2017 will mark the 10th anniversary of the SNP’s election as the Scottish Government.

Much progress has been made in the last ten years – but there is much more still to do. We are determined to build on our record and make our country one of the fairest, healthiest and most prosperous places to live.
It is essential that we make real and lasting progress towards tackling inequality and creating equal opportunities for all. We know that inequality has its roots early in life and we must do more – much more – to tackle it at source.
Just over a week ago, I launched the pilot scheme for one of our key manifesto pledges – the introduction of a baby box. The baby box will provide essential items to help level the playing field in the very first days of life, with practical assistance for parents, whilst also encouraging the engagement with health services that can help improve child and maternal health.
The baby box is just one example of a number of policies that will help deliver a fair and equal start for our children. Such support will continue right through children’s early years with our pledge to double the number of free hours of early learning and childcare to more than 1100 hours by the end of this Parliament – children born in 2017 will be some of the very first to benefit.
These policies are central to the Scottish Government’s defining priority – to close the gap in achievement between young people in our most and least deprived areas – and they will complement the £750 million in additional funding we will give to schools over this parliament to make even further progress in achieving this.
Supporting high quality public services is not just about education – it is our driving ambition in health and social care too. This year we will continue to deliver record investment in our NHS, and ensure a larger share of its frontline budget is delivered to mental health, primary care, and social care. Included within our increased NHS funding is over £100 million to be directed to new health and social care authorities, to deliver on our commitment to pay the Living Wage to all adult social care workers.
We will also reach major milestones this year in delivering ambitious and significant infrastructure projects which will benefit communities across all of Scotland.
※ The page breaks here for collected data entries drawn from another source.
Relaxed structures: Sr2CrNbO6

In Sr2CrNbO6, the spins of the Cr atoms were started parallel, alternating in sign from one plane of Cr to the next, or absent. The atoms, the lattice and the sizes of the moments relaxed in each state.

Sr2CrNbO6 (Fm-3m), spins ferromagnetic, unstable to distortion according to a learned potential, relaxed in r2SCAN (VASP):
{"group": "Fm-3m", "cell": {"a": 7.895}, "sites": [["Cr", "4a", 0, 0, 0], ["Nb", "4b", 0, 0, 0.5], ["O", "24e", 0, 0, 0.2498], ["Sr", "8c", 0.25, 0.25, 0.25]]}

Sr2CrNbO6 (Fm-3m), spins ferromagnetic, unstable to distortion according to a learned potential, relaxed in PBEsol (VASP):
{"group": "Fm-3m", "cell": {"a": 7.841}, "sites": [["Cr", "4a", 0, 0, 0], ["Nb", "4b", 0, 0, 0.5], ["O", "24e", 0, 0, 0.2484], ["Sr", "8c", 0.25, 0.25, 0.25]]}

Sr2CrNbO6 (started in Fm-3m), spins alternating (001) planes, relaxed in r2SCAN (VASP):
{"group": "I4/mmm", "cell": {"a": 5.581, "c": 7.888}, "sites": [["Cr", "2a", 0, 0, 0], ["Nb", "2b", 0, 0, 0.5], ["O", "4e", 0, 0, 0.2495], ["O", "8h", 0.2496, 0.2496, 0], ["Sr", "4d", 0, 0.5, 0.25]]}

Sr2CrNbO6 (started in Fm-3m), spins alternating (001) planes, relaxed in PBEsol (VASP):
{"group": "I4/mmm", "cell": {"a": 5.539, "c": 7.824}, "sites": [["Cr", "2a", 0, 0, 0], ["Nb", "2b", 0, 0, 0.5], ["O", "4e", 0, 0, 0.2476], ["O", "8h", 0.2481, 0.2481, 0], ["Sr", "4d", 0, 0.5, 0.25]]}

Sr2CrNbO6 (started in Fm-3m), spins alternating (111) planes, relaxed in r2SCAN (VASP):
{"group": "R-3m", "cell": {"a": 5.58, "c": 13.669}, "sites": [["Cr", "3a", 0, 0, 0], ["Nb", "3b", 0, 0, 0.5], ["O", "18h", 0.0006, 0.5003, 0.7499], ["Sr", "6c", 0, 0, 0.25]]}

Sr2CrNbO6 (started in Fm-3m), spins alternating (111) planes, relaxed in PBEsol (VASP):
{"group": "R-3m", "cell": {"a": 5.538, "c": 13.567}, "sites": [["Cr", "3a", 0, 0, 0], ["Nb", "3b", 0, 0, 0.5], ["O", "18h", 0.0029, 0.5014, 0.7494], ["Sr", "6c", 0, 0, 0.2499]]}

Sr2CrNbO6 (Fm-3m), no spin, relaxed in r2SCAN (VASP):
{"group": "Fm-3m", "cell": {"a": 7.838}, "sites": [["Cr", "4a", 0, 0, 0], ["Nb", "4b", 0, 0, 0.5], ["O", "24e", 0, 0, 0.2464], ["Sr", "8c", 0.25, 0.25, 0.25]]}

Sr2CrNbO6 (Fm-3m), no spin, relaxed in PBEsol (VASP):
{"group": "Fm-3m", "cell": {"a": 7.784}, "sites": [["Cr", "4a", 0, 0, 0], ["Nb", "4b", 0, 0, 0.5], ["O", "24e", 0, 0, 0.245], ["Sr", "8c", 0.25, 0.25, 0.25]]}

Relaxed structures: ZrS2Br2

One point defect at a time was put into a sheet of ZrS2Br2: S vacancy (site 2 of 2); Zr vacancy; S-on-Br antisite. The perfect cell has 30 atoms. Its lattice was held, and the atoms relaxed.

A neutral S vacancy (site 2 of 2) in a sheet of ZrS2Br2, 30-atom cell, relaxed in HSE06:
29
Lattice="10.2472 6.0418 0 -10.2472 6.0418 0 0 0 17.043" pbc="T T F"
S -3.261 6.042 6.508
S 3.542 6.042 6.518
Br -2.145 2.482 6.915
Br -5.587 3.491 6.869
Br 1.208 3.563 6.938
Br 1.208 8.52 6.938
Br -5.587 8.592 6.869
Br -2.145 9.601 6.915
S -9.357 6.042 7.14
S 5.183 6.042 7.744
S -1.648 6.042 7.774
Zr -3.448 4.339 8.485
Zr 3.389 4.343 8.487
Zr -3.448 7.745 8.485
Zr 3.389 7.74 8.487
Zr -0.037 1.722 8.551
Zr -0.037 10.362 8.551
S -5.263 6.042 9.168
S 1.609 6.042 9.264
S 8.439 6.042 9.292
Br 2.159 2.434 10.038
Br 2.159 9.65 10.038
Br 5.527 3.5 10.089
Br 5.527 8.583 10.089
Br -1.342 3.546 10.163
Br -1.342 8.538 10.163
S -3.661 6.042 10.444
S 3.265 6.042 10.473
S 10.103 6.042 10.48

A neutral S vacancy (site 2 of 2) in a sheet of ZrS2Br2, 30-atom cell, relaxed in PBEsol:
29
Lattice="10.0424 5.9796 0 -10.0424 5.9796 0 0 0 17.043" pbc="T T F"
S -3.176 5.98 6.51
S 3.491 5.98 6.518
Br -2.126 2.442 6.912
Br -5.495 3.479 6.879
Br 1.158 3.555 6.939
Br 1.158 8.404 6.939
Br -5.495 8.48 6.879
Br -2.126 9.517 6.912
S -9.107 5.98 7.146
S -1.562 5.98 7.798
S 5.131 5.98 7.77
Zr -0.041 1.706 8.541
Zr -3.374 4.291 8.49
Zr 3.321 4.296 8.49
Zr -3.374 7.668 8.49
Zr 3.321 7.664 8.49
Zr -0.041 10.253 8.541
S -5.199 5.98 9.16
S 1.528 5.98 9.245
S 8.214 5.98 9.257
Br 2.137 2.384 10.028
Br 2.137 9.575 10.028
Br 5.438 3.485 10.091
Br 5.438 8.475 10.091
Br -1.29 3.527 10.162
Br -1.29 8.432 10.162
S -3.593 5.98 10.453
S 3.183 5.98 10.48
S 9.87 5.98 10.476

A neutral S vacancy (site 2 of 2) in a sheet of ZrS2Br2, 30-atom cell, relaxed in r2SCAN:
29
Lattice="10.2284 6.0622 0 -10.2284 6.0622 0 0 0 17.043" pbc="T T F"
S -3.247 6.062 6.496
S 3.539 6.062 6.505
Br -2.161 2.477 6.912
Br -5.6 3.518 6.865
Br 1.181 3.589 6.932
Br 1.181 8.536 6.932
Br -5.6 8.607 6.865
Br -2.161 9.647 6.912
S -9.315 6.062 7.149
S 5.188 6.062 7.735
S -1.628 6.062 7.767
Zr -3.439 4.352 8.486
Zr 3.382 4.356 8.484
Zr -3.439 7.772 8.486
Zr 3.382 7.768 8.484
Zr -0.04 1.729 8.552
Zr -0.04 10.396 8.552
S -5.265 6.062 9.175
S 1.59 6.062 9.269
S 8.405 6.062 9.296
Br 2.176 2.427 10.035
Br 2.176 9.697 10.035
Br 5.54 3.525 10.091
Br 5.54 8.599 10.091
Br -1.312 3.573 10.169
Br -1.312 8.551 10.169
S -3.657 6.062 10.455
S 3.253 6.062 10.482
S 10.071 6.062 10.494

Relaxed structures: Fm-3m Co(100) on I4/mmm SnF4(001)

5 cells of Co(100) on 2 of SnF4(001), with [031] along [110]; the film is strained by +3.8% and +3.8% in the plane and −4.2% along its normal. The learned potential PET-MAD placed the film on the substrate, for up to three pairs of terminations. DFT then relaxed up to 6 Å on each side of the interface, with the rest of the substrate held and the rest of the film rigid, and the same atoms of each slab alone.

The interface (Co35F40Sn10), relaxed in r2SCAN+rVV10:
85
Lattice="4.0647 4.0647 0 -4.0647 4.0647 0 0 0 44.8" pbc="T T F"
F -0.011 4.065 6.848
F 4.053 4.065 6.848
F -0.002 2.03 8.71
F -2.037 4.061 8.711
Sn -0.004 4.061 8.725
F 2.028 4.061 8.711
Sn 4.061 4.061 8.725
F -0.002 6.095 8.71
F -0.004 4.067 10.616
F 4.061 4.067 10.616
F -2.034 2.034 10.748
F 2.03 2.034 10.748
Sn -2.032 2.032 12.64
F 0 2.032 12.64
Sn 2.032 2.032 12.64
F -2.032 4.065 12.64
F 2.032 4.065 12.64
F 0 6.097 12.64
F 0 0 14.543
F -2.032 2.032 14.54
F 2.032 2.032 14.54
F 0 4.065 14.543
Sn 0 0 16.443
F 0 2.032 16.443
F -2.032 4.065 16.443
Sn 0 4.065 16.443
F 2.032 4.065 16.443
F 0 6.097 16.443
F 0 0 18.343
F -2.032 2.032 18.346
F 2.032 2.032 18.346
F 0 4.065 18.343
Sn -2.032 2.032 20.246
F 0 2.032 20.246
Sn 2.032 2.032 20.246
F -2.032 4.065 20.246
F 2.032 4.065 20.246
F 0 6.097 20.246
F -4.022 4.036 22.075
F -0.029 4.133 22.072
F -2.038 6.087 22.152
F 2.034 6.083 22.154
Sn 0.021 0.031 23.98
F -0.021 2.062 24.026
Sn 0.019 4.092 23.978
F 2.051 4.063 24.084
F -2.013 4.111 24.26
F 0.046 6.125 24.282
F -0.108 0.178 25.961
F 0.12 3.925 25.963
Co -0.305 0.859 27.949
Co 0.519 3.338 27.951
Co -1.924 4.132 28.015
Co 1.327 5.774 28.019
Co -1.114 6.554 28.015
Co 1.306 1.7 29.576
Co -1.093 2.496 29.578
Co 2.139 4.13 29.585
Co -0.299 4.935 29.596
Co 0.511 7.394 29.595
Co -1.926 4.131 31.25
Co 1.329 5.758 31.249
Co -1.117 6.569 31.25
Co -0.301 0.882 31.254
Co 0.514 3.316 31.254
Co 1.326 1.692 32.901
Co -1.113 2.505 32.901
Co 2.139 4.131 32.901
Co -0.3 4.944 32.901
Co 0.513 7.383 32.901
Co -0.3 0.879 34.579
Co 0.513 3.318 34.579
Co -1.926 4.131 34.579
Co 1.326 5.757 34.579
Co -1.113 6.57 34.579
Co 1.326 1.692 36.257
Co -1.113 2.505 36.257
Co 2.139 4.131 36.257
Co -0.3 4.944 36.257
Co 0.513 7.383 36.257
Co -0.3 0.879 37.934
Co 0.513 3.318 37.934
Co -1.926 4.131 37.934
Co 1.326 5.757 37.934
Co -1.113 6.57 37.934

The strained slab of Fm-3m Co(100) alone (Co35), relaxed in r2SCAN+rVV10:
35
Lattice="4.0647 4.0647 0 -4.0647 4.0647 0 0 0 24" pbc="T T F"
Co -0.304 0.881 7.04
Co 0.509 3.32 7.04
Co -1.93 4.133 7.04
Co 1.322 5.759 7.04
Co -1.117 6.572 7.04
Co 1.322 1.694 8.661
Co -1.117 2.507 8.661
Co 2.135 4.133 8.661
Co -0.304 4.946 8.661
Co 0.509 7.385 8.661
Co -0.304 0.881 10.333
Co 0.509 3.32 10.333
Co -1.93 4.133 10.333
Co 1.322 5.759 10.333
Co -1.117 6.572 10.333
Co 1.322 1.694 12
Co -1.117 2.507 12
Co 2.135 4.133 12
Co -0.304 4.946 12
Co 0.509 7.385 12
Co -0.304 0.881 13.678
Co 0.509 3.32 13.678
Co -1.93 4.133 13.678
Co 1.322 5.759 13.678
Co -1.117 6.572 13.678
Co 1.322 1.694 15.356
Co -1.117 2.507 15.356
Co 2.135 4.133 15.356
Co -0.304 4.946 15.356
Co 0.509 7.385 15.356
Co -0.304 0.881 17.033
Co 0.509 3.32 17.033
Co -1.93 4.133 17.033
Co 1.322 5.759 17.033
Co -1.117 6.572 17.033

We will see the completion of the electrification of the rail line between Glasgow and Edinburgh, final progress on the Aberdeen Western Peripheral Route, further work on the dualling of the A9 and the completion of the largest infrastructure project in recent history – the Queensferry Crossing.
We are delivering progressive policies in every area of daily life and I am looking forward to the further progress we’ll make in 2017.
However, the progress we make towards our country’s prosperity is under constant threat due to the damaging impact of decisions of hard right Tories at Westminster and we are starting the year as we ended it – with a number of questions the UK Government cannot provide answers to in relation to Brexit.
In my last column of 2016, I highlighted the Scottish Government paper which outlined our proposals to protect Scotland’s place in the Single Market.
Despite my suggestion of a new years’ resolution for the Prime Minister to protect the rights of EU citizens living and working here, we have yet to hear of any plan or proposal from the UK Government on this, or indeed any other element of what the futile refrain that ‘Brexit means Brexit’ will actually mean in practice. Indeed, the UK Government’s former chief representative in the EU, Sir Ivan Rogers, acknowledged this in his resignation letter just last week.
Underlying signals are however pointing towards the UK leaving the EU Single Market – the world’s biggest free trade area. This so called ‘hard Brexit’ poses a serious threat to jobs and living standards not just in Scotland but across the entire UK. Here, it risks the loss of up to 80,000 jobs and an average wage cut of around £2,000 annually. Overall, the loss of our membership of the Single Market is estimated to cost our economy more than £11 billion a year by 2030.
As we approach the triggering of Article 50, I am clear Scotland can’t just sit back and accept the economic disaster which the Tories plan to inflict on the country, and the consequent damage that it could do to our vital public services. Scotland did not vote to leave the EU and this year the Scottish Government will continue to do all we can to protect Scotland’s vital interests.